Thursday, February 23, 2006

Port Insecurity and Crony Capitalism

While most security experts and trade people see no security risk in allowing a government-owned Dubai company to run six U.S. ports including ones in New York and New Jersey (see this LA Times article for that part of the ports story), I think many of us on the left have had a bit of fun out-9/11ing Karl Rove and George Bush on the issue.

The Dubai deal has allowed Democrats to point out just how insecure America's ports really are, helping to undercut Rove's 2006 campaign theme that "Republicans have a post-9/11 mindset while Democrats have a pre-9/11 mindset."

Here's the LA Times on port "insecurity":

Ports pose a security concern because only a portion of the more than 14 million containers that arrive in the U.S. every year are inspected. Many fear that the containers could easily be used to smuggle weapons, such as so-called dirty bombs, into the country. Efforts to install U.S. inspectors in foreign ports are just beginning and funding for port security, which has increased 700% since the Sept. 11 attacks, lags behind aviation security funding.

P.J. Crowley, domestic security expert at the Center for American Progress in Washington, said that insufficient security at America's ports was the nation's "greatest single vulnerability," and the federal government had provided insufficient resources to prevent the "nightmare scenario" of a nuclear device being smuggled into the U.S. in a shipping container.

Frankly, I really am much more worried about "insufficient security at America's ports" and the "insufficient resources" given to prevent a "nightmare scenario" than I am at the Dubai company taking over the management of cargo terminals at six U.S. ports.

Which is not to say that I am happy about the Dubai deal either.

Leaving the race, religion, and ethnicity issues aside for a moment, I must say that I am also sick of international companies based overseas buying up U.S. properties, companies, and/or utilities. Too much of this country is owned by shadowy multi-national corporations based in shadowy places around the world where they pay a shadowy amount of taxes to the U.S. government and live outside of U.S. law and regulations.

Josh Marshall at talkingpointsmemo notes that the secret agreement the Bush administration made with the Dubai company allows the company to keep its records overseas away from U.S. scrutiny and court orders. The agreement also does not require the Dubai company to "designate an American citizen to accomodate U.S. government requests" which "outside legal experts said are routinely attached to U.S. approvals of foreign sales in other industries."

In other words, the Bush administration has given the Dubai company a real sweetheart deal. Marshall says:

The failure to require the company to keep business records on US soil sounds like a pretty open invitation to flout US law as near as I can tell. Forget terrorism. This is the sort of innovative business arrangement I would think a number of Bush-affiliated American companies might want to get in on. Perhaps Halliburton could be domiciled in Houston, pay its taxes in Bermuda, do its business in Iraq and keep its business records in Jordan.
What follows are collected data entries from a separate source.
Values estimated by a neural network for known or invented materials:

Compound & Symmetry & System & Theory & Remark & Result \\
\hline
Al$_{2}$O$_{3}$ with a Ta$_{3}$Mo metal gate & - & - & ML-r2SCAN & a learned potential made the glass; this method failed a lab check & WF_eff 3.90 eV \\
AlZr$_{7}$N$_{8}$ & Fm$\bar{3}$m & - & ML-HSE06 & - & predicted band gap 0.00 eV \\
Pr & P63/mmc & dilute Mo solute & ML-r2SCAN & - & impurity solution energy relative to its pure element 1.68 eV \\
L-Mg$_{2}$NF (101)/cubic TiIr$_{3}$ (111), coincidence cell 2 & - & - & ML-r²SCAN+rVV10 & this method failed a lab check & work per unit area to separate the interface into two free surfaces 1.87 J/m² \\
TaVZn4Ni6O14 & P1 & - & ML-r²SCAN+U & - & electron effective mass m* 3.4 m0 \\
SrZnOSe & P2$_{1}$2$_{1}$2$_{1}$ & - & ML-r2SCAN & - & r2SCAN electronic dielectric constant 4.67 \\
BaNi$_{2}$As$_{2}$ & C2/m & - & ML-HSE06 & - & predicted band gap 0.00 eV \\
amorphous P58Y36Al6 oxide & - & - & ML-r²SCAN+rVV10 & a learned potential made the glass & E-modulus 69 GPa \\
R-3c AlF3(10-11) on P63/mmc InGaO3(0001) & - & - & ML-r²SCAN+rVV10 with HSE06 band edges & - & VBM of the film relative to the substrate -2.91 eV \\
monolayer ZrS3 on CoSi2(110) & - & - & ML-r²SCAN+rVV10 with HSE06 band edges & this method failed a lab check & n-type barrier height 0.15 eV \\
Sb$_{20}$Se$_{24}$S$_{56}$ glass (at.%) & - & - & ML-HSE06 & a learned potential made the glass & predicted electronic gap not counting tail states 1.94 eV \\
SrCuSbOSe$_{2}$ & P2$_{1}$/m & - & ML-HSE06 & - & predicted band gap 1.86 eV \\
K$_{3}$ZnMn$_{2}$Cl$_{9}$ & R3m & - & ML-r²SCAN+U+rVV10 & - & electron effective mass m* 0.58 m0 \\
Sb2O3 & Pccn & Sn on Sb's site, in the growth that favours it most & ML-r²SCAN with HSE06 band edges & further charges may be stable & formation energy with the Fermi level at midgap 0.87 eV \\
Sc$_{3}$VSi$_{2}$(111) & Fmm2 & - & ML-r2SCAN & - & fluorine adsorption energy calculated with the r²SCAN functional -3.12 eV \\
Ni4TiGeO8 & F-43m & - & ML-HSE06 & - & electronic contribution to the dielectric constant 4.33 \\
AgFeS$_{2}$ & C2/m & - & ML-r²SCAN and HSE06 & - & static dielectric constant ε$_{0}$ 13.0 \\
C$_{2}$H$_{4}$N$_{6}$O$_{2}$ & C2/c & - & ML-r²SCAN+rVV10 & without LO-TO splitting & highest Γ-point phonon frequency 3308 cm⁻¹ \\
Ca2In5Sn3 & Cmmm & - & ML-r2SCAN & - & shear modulus 9.3 GPa \\
Ag$_{2}$CdSiTeSe$_{3}$ & Cm & - & ML-r²SCAN and r²SCAN+rVV10 & - & electronic contribution to the dielectric constant 7.76 \\
amorphous K44Se56 & - & - & ML-r2SCAN & a learned potential made the glass & static relative permittivity ε$_{r}$ 10.9 \\
GdYCu$_{2}$Sn$_{2}$Te$_{2}$Se$_{4}$ & C2/c & - & ML-r²SCAN+rVV10 & - & predicted band gap 1.04 eV \\
Sr2MgMoO6 & Fm-3m & Li on Sr's site, in the growth that favours it most & ML-r²SCAN with HSE06 band edges & further charges may be stable & formation energy with the Fermi level at midgap 1.76 eV \\
As$_{2}$H$_{22}$C$_{32}$SeO & Pnnm & - & ML-r²SCAN+rVV10 & - & predicted band gap 2.28 eV \\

Indeed. This Dubai ports deal has shone a light into the shady business practices and cronyism the people running the Bush administration seem to routinely engage in. Call it "Halliburton capitalism," call it "Enronism": whatever you call it, it's downright unethical and harmful to the nation.
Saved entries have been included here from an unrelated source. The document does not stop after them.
Neural-network predictions.

ML-r²SCAN+rVV10 with HSE06 band edges predicts that Bi2Se3 monolayer/CoSi2(111) (remark: this method failed a lab check) has a barrier height Φ_Bn of -0.55 eV.
ML-HSE predicts that a vacant Si site (VSi) in cubic Mg2Si (remark: further charges may be stable) has a (+/0) charge transition level above the VBM of 0.55 eV.
ML-r²SCAN gives a single Ca ↔ Zn site swap in Pd4Zn4AlCa2 (Fm-3m) (charge: 0) a close anti-site pair energy of 1.39 eV.
ML-r²SCAN predicts that Sn5As3O12F (P6_3/m) has a static relative permittivity of 18.5.
ML-HSE06 with spin–orbit coupling predicts that the interface of Cd0.375Mg0.625S0.25Se0.75 with Zn0.375Cd0.25Mg0.375S0.125Se0.875 (substrate: AlAs(001)) (remark: this method failed a lab check) has a valence band offset E_v(Cd0.375Mg0.625S0.25Se0.75) − E_v(Zn0.375Cd0.25Mg0.375S0.125Se0.875) of -0.22 eV.
ML-r²SCAN+U gives InWZnO4 (Imma) a hole eff. mass of 3.9 m_e.
ML-r²SCAN+rVV10 gives Sn3Mg8ThO16 (Pm-3n) a hole eff. mass of 3.5 m_e.
ML-r²SCAN+rVV10 with HSE06 band edges predicts that the In2O3(110) (bixbyite type)–CuZn(110) interface has a barrier height Φ_Bn of -0.07 eV.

Crystal; Symmetry; Method; Remark; Result
Sn1 Sr2; No. 62; ML-r2SCAN+rVV10; -; mean lattice thermal conductivity with one isotope of each element at 300 K by the Boltzmann equation in r2SCAN 1.1 W/(m K)
B6 Co12 La1; No. 2; ML-r2SCAN; -; predicted band gap 0.0 eV
MgTe0.0625Se0.9375/Hg0.125Cd0.875S0.6875Se0.3125 interface on GaSb(001); -; ML-HSE06 + spin-orbit coupling; this method failed a lab check; hole barrier from the first layer into the second -0.3 eV
Cu1 Ge1 Ni1 O4; No. 74; ML-r2SCAN; without LO-TO splitting; highest zone-center phonon frequency 714 cm-1
C11H12Cl2N2Al; No. 2; ML-r2SCAN+rVV10; -; mean electron effective mass 7 m_e
B impurity in Al at T = 750 K; -; ML-r2SCAN; -; free energy of segregation to grain boundaries -0.8 eV
Au3 Er3 Sb4; No. 220; ML-r2SCAN; -; bulk modulus 89 GPa
S2 Si1 Zr2; No. 164; ML-r2SCAN+rVV10; -; formation energy -1.4 eV/atom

Formula	Space group	Method	Hole polaron binding energy [meV]
NaZn2AlS4	I-42m	ML-r²SCAN	75
Li3PSe4	Pmn2_1	ML-r²SCAN	61
In7Ga6SbAs12	Pmn2_1	ML-r²SCAN+rVV10 and r²SCAN	5.3
BaGa3CuBi4Se12	Pc	ML-r²SCAN	41
Na2Li3Hf4Te6H15O30	Pc	ML-r²SCAN	374
RbCr2RhO8	C2/m	ML-r²SCAN+rVV10 and r²SCAN	109
GaSbO4	Pnc2	ML-r²SCAN	303
LaIn3O6	P2/m	ML-r²SCAN	268
BaSi6N8	Imm2	ML-r²SCAN	201
CaBeP6	P21/c	ML-r²SCAN	14.0
Ga3Sb4Au3Se11S	Pma2	ML-r²SCAN	20.3
Sr2DyCu2GaO7	Ima2	ML-r²SCAN	123
Ba2ScInTe5	Cmc21	ML-r²SCAN+rVV10 and r²SCAN	25.3
Hf2N2S	P63/mmc	ML-r²SCAN	54
PtGeTeS2	C2/m	ML-r²SCAN+rVV10 and r²SCAN	9.4
Ba4P2O	I4/mmm	ML-r²SCAN	59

So in addition to the "port insecurity" part of the issue, the shady business end of the deal is just one more reason why the Bush administration must be forced to back down. CNN reported today that Condi Rice plans on visiting the United Arab Emirates to assure our "allies" that the ports deal is going to go through despite the vast bipartisan opposition to it. Republicans and Democrats must make sure that Preznit Bush loses on this one, no matter how many the assurances that Condi and Bushies are giving to their oil cronies abroad that the deal is done.